■ YOUR ASSIGNMENT ■
The answer is to be an exact copy of the lines below running from the line with "28.89 Å³/atom (diffraction)." down to the line with "According to PBE, L10", both ends included, and nothing more.

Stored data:
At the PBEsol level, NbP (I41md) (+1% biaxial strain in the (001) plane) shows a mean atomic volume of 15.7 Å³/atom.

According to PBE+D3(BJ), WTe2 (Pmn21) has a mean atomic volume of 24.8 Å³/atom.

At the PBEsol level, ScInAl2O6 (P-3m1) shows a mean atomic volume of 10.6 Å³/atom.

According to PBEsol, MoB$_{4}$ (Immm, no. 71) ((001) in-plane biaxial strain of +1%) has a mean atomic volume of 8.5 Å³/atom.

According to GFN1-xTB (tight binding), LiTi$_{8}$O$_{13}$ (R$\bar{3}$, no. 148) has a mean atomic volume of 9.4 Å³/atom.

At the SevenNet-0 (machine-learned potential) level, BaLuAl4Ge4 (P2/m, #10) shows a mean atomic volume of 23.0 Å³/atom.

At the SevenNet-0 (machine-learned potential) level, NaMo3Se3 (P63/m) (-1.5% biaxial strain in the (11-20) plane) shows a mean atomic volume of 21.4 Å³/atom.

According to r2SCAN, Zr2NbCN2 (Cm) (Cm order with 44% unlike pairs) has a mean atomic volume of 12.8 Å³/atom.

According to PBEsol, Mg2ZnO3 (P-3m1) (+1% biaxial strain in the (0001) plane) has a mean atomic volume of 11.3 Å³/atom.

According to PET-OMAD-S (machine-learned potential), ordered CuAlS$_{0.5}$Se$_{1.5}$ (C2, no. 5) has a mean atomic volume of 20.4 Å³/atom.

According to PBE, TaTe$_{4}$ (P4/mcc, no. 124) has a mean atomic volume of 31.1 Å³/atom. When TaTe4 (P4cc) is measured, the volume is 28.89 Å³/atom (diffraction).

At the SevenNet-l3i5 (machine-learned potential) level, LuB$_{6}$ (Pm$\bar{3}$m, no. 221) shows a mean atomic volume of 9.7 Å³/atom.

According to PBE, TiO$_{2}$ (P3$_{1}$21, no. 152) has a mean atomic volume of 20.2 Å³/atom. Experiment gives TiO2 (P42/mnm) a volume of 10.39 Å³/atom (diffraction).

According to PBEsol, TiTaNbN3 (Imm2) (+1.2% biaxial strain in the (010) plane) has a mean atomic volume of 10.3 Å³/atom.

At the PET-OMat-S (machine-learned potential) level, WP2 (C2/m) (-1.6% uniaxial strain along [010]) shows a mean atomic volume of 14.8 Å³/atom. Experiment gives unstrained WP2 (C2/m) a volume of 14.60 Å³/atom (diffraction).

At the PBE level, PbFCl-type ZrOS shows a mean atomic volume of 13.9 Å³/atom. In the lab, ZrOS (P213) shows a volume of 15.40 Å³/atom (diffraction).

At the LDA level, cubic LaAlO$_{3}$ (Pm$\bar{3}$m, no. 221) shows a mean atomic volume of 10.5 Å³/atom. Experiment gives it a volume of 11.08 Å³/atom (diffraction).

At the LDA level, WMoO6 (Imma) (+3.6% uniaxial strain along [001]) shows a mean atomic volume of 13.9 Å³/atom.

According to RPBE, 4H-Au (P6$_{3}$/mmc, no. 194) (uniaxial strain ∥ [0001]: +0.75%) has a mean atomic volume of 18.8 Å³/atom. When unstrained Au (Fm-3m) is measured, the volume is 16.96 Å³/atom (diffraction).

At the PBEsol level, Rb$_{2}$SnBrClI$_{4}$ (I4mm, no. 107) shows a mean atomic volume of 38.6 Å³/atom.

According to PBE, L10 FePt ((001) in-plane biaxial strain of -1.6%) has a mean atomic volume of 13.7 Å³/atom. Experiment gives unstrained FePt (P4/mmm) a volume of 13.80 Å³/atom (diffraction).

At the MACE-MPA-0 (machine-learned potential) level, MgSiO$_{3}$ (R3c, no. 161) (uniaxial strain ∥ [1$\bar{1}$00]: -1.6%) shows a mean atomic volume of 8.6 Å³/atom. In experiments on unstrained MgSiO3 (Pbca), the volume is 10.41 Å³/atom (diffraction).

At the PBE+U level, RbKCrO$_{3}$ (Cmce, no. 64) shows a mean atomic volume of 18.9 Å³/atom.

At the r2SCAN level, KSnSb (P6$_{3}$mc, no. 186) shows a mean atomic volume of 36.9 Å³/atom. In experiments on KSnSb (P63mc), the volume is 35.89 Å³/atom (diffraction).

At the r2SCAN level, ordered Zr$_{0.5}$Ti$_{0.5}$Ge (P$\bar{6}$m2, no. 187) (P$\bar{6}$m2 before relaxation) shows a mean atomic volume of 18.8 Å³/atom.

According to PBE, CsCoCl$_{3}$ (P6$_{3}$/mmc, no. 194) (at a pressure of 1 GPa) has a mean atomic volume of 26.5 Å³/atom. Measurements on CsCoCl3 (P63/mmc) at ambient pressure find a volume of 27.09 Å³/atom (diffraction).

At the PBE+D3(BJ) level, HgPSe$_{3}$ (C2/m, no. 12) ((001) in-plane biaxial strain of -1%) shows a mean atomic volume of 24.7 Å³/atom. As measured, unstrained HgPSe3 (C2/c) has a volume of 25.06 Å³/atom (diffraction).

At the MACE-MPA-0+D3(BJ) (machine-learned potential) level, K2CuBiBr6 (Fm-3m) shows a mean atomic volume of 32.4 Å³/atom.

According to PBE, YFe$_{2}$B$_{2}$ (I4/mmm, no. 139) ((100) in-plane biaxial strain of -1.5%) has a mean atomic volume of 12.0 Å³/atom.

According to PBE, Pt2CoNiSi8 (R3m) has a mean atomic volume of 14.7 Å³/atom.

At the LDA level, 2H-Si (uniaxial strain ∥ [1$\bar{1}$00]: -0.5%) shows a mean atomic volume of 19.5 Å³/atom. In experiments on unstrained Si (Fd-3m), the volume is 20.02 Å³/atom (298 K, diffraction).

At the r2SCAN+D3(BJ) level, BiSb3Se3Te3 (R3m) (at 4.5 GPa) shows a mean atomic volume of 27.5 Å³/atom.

--

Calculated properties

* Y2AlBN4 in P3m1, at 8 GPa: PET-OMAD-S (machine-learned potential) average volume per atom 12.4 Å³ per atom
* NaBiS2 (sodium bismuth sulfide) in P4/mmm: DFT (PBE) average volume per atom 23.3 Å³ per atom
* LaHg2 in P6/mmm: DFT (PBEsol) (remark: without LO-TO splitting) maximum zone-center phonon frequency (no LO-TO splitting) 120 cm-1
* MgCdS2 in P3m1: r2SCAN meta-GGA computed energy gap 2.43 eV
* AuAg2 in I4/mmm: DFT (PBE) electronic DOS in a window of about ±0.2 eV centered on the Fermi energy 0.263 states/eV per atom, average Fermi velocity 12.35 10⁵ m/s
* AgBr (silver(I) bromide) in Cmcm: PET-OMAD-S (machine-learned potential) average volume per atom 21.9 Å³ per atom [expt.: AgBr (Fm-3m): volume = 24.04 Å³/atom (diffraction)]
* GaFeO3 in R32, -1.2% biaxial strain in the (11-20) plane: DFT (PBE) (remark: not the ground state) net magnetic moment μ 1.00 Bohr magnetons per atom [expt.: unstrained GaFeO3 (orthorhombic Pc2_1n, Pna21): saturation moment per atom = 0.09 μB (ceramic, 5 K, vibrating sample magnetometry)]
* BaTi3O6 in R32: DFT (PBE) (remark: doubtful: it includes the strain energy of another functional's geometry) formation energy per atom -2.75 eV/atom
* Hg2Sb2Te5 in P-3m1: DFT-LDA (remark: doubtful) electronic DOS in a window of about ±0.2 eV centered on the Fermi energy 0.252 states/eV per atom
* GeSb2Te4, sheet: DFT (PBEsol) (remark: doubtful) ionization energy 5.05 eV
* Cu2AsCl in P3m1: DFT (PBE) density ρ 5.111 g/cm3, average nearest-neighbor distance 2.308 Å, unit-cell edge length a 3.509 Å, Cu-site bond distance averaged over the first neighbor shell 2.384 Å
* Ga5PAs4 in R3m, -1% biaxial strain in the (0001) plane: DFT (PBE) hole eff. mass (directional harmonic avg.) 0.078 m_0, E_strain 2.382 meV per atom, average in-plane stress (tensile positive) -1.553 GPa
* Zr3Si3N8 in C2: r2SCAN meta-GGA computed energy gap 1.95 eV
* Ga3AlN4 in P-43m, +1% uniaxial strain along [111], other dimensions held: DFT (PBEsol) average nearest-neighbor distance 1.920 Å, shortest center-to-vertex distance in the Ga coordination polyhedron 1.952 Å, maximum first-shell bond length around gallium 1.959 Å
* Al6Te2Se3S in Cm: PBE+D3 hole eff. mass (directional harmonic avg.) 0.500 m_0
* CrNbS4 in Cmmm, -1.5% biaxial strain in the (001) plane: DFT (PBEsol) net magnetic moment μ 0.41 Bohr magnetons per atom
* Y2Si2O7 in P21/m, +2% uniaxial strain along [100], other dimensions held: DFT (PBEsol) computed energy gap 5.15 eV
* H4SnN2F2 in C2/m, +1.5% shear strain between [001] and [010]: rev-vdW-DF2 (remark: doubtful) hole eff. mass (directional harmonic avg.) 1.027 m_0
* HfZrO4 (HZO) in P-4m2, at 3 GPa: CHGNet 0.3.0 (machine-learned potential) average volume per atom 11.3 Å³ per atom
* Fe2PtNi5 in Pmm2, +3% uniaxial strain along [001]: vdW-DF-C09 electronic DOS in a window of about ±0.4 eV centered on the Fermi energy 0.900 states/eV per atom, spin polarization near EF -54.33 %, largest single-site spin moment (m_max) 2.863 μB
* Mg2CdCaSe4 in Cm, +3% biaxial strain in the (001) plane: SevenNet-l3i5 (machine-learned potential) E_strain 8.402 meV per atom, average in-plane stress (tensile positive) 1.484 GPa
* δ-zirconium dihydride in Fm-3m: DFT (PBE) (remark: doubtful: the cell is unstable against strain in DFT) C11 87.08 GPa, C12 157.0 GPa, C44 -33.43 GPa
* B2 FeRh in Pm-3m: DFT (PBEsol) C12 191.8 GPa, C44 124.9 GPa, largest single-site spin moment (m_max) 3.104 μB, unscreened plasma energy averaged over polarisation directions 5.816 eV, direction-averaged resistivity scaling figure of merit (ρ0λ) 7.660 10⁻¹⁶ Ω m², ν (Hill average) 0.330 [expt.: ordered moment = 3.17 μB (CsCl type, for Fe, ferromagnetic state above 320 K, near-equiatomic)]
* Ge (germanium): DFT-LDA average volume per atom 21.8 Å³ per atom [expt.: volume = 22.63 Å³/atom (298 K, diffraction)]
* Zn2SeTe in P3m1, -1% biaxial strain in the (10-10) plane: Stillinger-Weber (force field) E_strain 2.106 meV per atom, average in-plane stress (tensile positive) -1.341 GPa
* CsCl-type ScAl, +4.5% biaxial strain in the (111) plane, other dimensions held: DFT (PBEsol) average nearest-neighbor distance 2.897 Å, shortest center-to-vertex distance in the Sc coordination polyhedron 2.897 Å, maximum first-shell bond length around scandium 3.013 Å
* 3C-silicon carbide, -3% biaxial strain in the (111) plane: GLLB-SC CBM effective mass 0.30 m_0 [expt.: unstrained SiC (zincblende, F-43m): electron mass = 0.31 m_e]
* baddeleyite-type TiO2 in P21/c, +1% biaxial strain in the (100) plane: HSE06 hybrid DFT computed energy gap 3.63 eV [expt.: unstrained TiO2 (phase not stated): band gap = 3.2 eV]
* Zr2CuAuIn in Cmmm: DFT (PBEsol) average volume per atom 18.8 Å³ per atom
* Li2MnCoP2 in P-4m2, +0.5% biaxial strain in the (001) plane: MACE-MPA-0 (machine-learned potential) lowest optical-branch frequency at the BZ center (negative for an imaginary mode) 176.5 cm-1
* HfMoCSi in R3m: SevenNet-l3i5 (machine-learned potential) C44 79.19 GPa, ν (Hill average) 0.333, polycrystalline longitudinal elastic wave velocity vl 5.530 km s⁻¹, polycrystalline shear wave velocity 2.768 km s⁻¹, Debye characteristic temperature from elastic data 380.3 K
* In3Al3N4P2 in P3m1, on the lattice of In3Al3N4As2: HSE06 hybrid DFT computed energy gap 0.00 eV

■ OUTPUT ■
According to PBE, TaTe$_{4}$ (P4/mcc, no. 124) has a mean atomic volume of 31.1 Å³/atom. When TaTe4 (P4cc) is measured, the volume is 28.89 Å³/atom (diffraction).

At the SevenNet-l3i5 (machine-learned potential) level, LuB$_{6}$ (Pm$\bar{3}$m, no. 221) shows a mean atomic volume of 9.7 Å³/atom.

According to PBE, TiO$_{2}$ (P3$_{1}$21, no. 152) has a mean atomic volume of 20.2 Å³/atom. Experiment gives TiO2 (P42/mnm) a volume of 10.39 Å³/atom (diffraction).

According to PBEsol, TiTaNbN3 (Imm2) (+1.2% biaxial strain in the (010) plane) has a mean atomic volume of 10.3 Å³/atom.

At the PET-OMat-S (machine-learned potential) level, WP2 (C2/m) (-1.6% uniaxial strain along [010]) shows a mean atomic volume of 14.8 Å³/atom. Experiment gives unstrained WP2 (C2/m) a volume of 14.60 Å³/atom (diffraction).

At the PBE level, PbFCl-type ZrOS shows a mean atomic volume of 13.9 Å³/atom. In the lab, ZrOS (P213) shows a volume of 15.40 Å³/atom (diffraction).

At the LDA level, cubic LaAlO$_{3}$ (Pm$\bar{3}$m, no. 221) shows a mean atomic volume of 10.5 Å³/atom. Experiment gives it a volume of 11.08 Å³/atom (diffraction).

At the LDA level, WMoO6 (Imma) (+3.6% uniaxial strain along [001]) shows a mean atomic volume of 13.9 Å³/atom.

According to RPBE, 4H-Au (P6$_{3}$/mmc, no. 194) (uniaxial strain ∥ [0001]: +0.75%) has a mean atomic volume of 18.8 Å³/atom. When unstrained Au (Fm-3m) is measured, the volume is 16.96 Å³/atom (diffraction).

At the PBEsol level, Rb$_{2}$SnBrClI$_{4}$ (I4mm, no. 107) shows a mean atomic volume of 38.6 Å³/atom.

According to PBE, L10 FePt ((001) in-plane biaxial strain of -1.6%) has a mean atomic volume of 13.7 Å³/atom. Experiment gives unstrained FePt (P4/mmm) a volume of 13.80 Å³/atom (diffraction).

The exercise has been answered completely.